INSTRUCTIONS:
**1)** List every operation that, according to the opinion piece on bicycle disc brakes, can be done on rim brakes within five minutes per brake.
**2)** What weight disadvantage does the opinion piece on bicycle disc brakes say that disc brake set-ups still have, depending on group set and frame?

EXCERPTED TEXT:
BEGIN

At the risk of causing the world's cycling community to split down the middle, here is my 'opinion'.

This includes: 

  • disc brake set-ups still have 500 - 800 gr weight disadvantage, depending on group set and frame. Yes, disc weights might be coming down slowly but are not yet compatible with rims at the present time.
  • The rim brake installation instructions listed the bike frame and brake manufacturers manuals constituted of two pages; i.e. not really required but mentioned it for comparison sake. The disc brake equivalent was more than 20 pages! This included installation and mounting, aligning, filling the oil, bleeding (with some sort of kit and all kinds of special tools required), maintenance and so on. Rim brakes can be installed, change cables, replace pads and adjust within five minutes per brake. I can only guess how long this would take with discs.
  • Various considerations to consider when changing a flat/ wheel in a hurry.  I saw the various acts of drama that a number of riders and their mechanics had to go through when replacing a wheel during the recent GT's and classics races. Its great when a spare bike is ready for you when racing but not for us normal riders who have to struggle next to the side of the road. Quick releases rule here.
  • This includes the risks of bending the rotor disc when struggling to get the wheel out and the closing of the calipers when a wheel is removed for travelling. 
  • The incessantly annoying squeal of the brakes when being applied. 
  • Lastly, the need to change ones existing wheels when changing to discs. I was not prepared to sell five sets to now buy new ones.

END

COLLECTED MATERIAL:
BEGIN

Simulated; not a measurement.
{"formula": "NbPt5Al", "space_group": "P4/mmm", "property": "Bader charges", "method": {"name": "r²SCAN, with Bader's analysis of the density", "program": "our DFT code", "known_error": "In our tests on over 100 crystals, our DFT code's and VASP's mean charges of an element differed by 0.01 e in the median, and by about 0.3 e at most, in perchlorates, where our DFT code's match a calculation with all the electrons."}, "notes": ["Sites are numbered by element in the order of the structure's list, and are given only where an element's atoms differ by 0.05 e or more.", "A Bader charge is not an oxidation state: in a salt it's usually smaller, and in an alloy it also counts how the atoms share the space.", "Our own script averages the atoms' charges, and gives any maximum of the density on a bond between two like atoms of a non-metal or metalloid to those atoms.", "Electrons between the atoms, as in an electride, count as an atom's unless the density has a maximum there.", "The values leave out spin–orbit coupling."], "structure": {"cell": {"a": 3.999, "c": 6.935}, "sites": [["Nb", "1a", 0, 0, 0], ["Pt", "1c", 0.5, 0.5, 0], ["Pt", "4i", 0, 0.5, 0.2792], ["Al", "1d", 0.5, 0.5, 0.5]], "relaxed_in": "r²SCAN", "starting_structure": "a calculated one from the Alexandria database"}, "values": {"mean_charges_e": {"Nb": 1.75, "Pt": -0.79, "Al": 2.22}, "charges_of_unlike_sites_e": {"Pt1": -0.51, "Pt2": -0.86}, "mean_basin_volumes_Å3": {"Nb": 11.6, "Pt": 19.0, "Al": 4.4}}, "ground_state": {"method": "r²SCAN", "program": "our DFT code", "energy_above_hull_meV_per_atom": 12, "magnetic_order": "none"}, "run_times": {"this_property": ["Our DFT code, r²SCAN single point with Bader charges (7 atoms, 810 k-points): 19 s on 4 vCPUs (AMD EPYC)."]}}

END

RESULTS IN ORDER:
**1)**
- Installing them
- Changing cables
- Replacing pads
- Adjusting

**2)** 500 - 800 gr.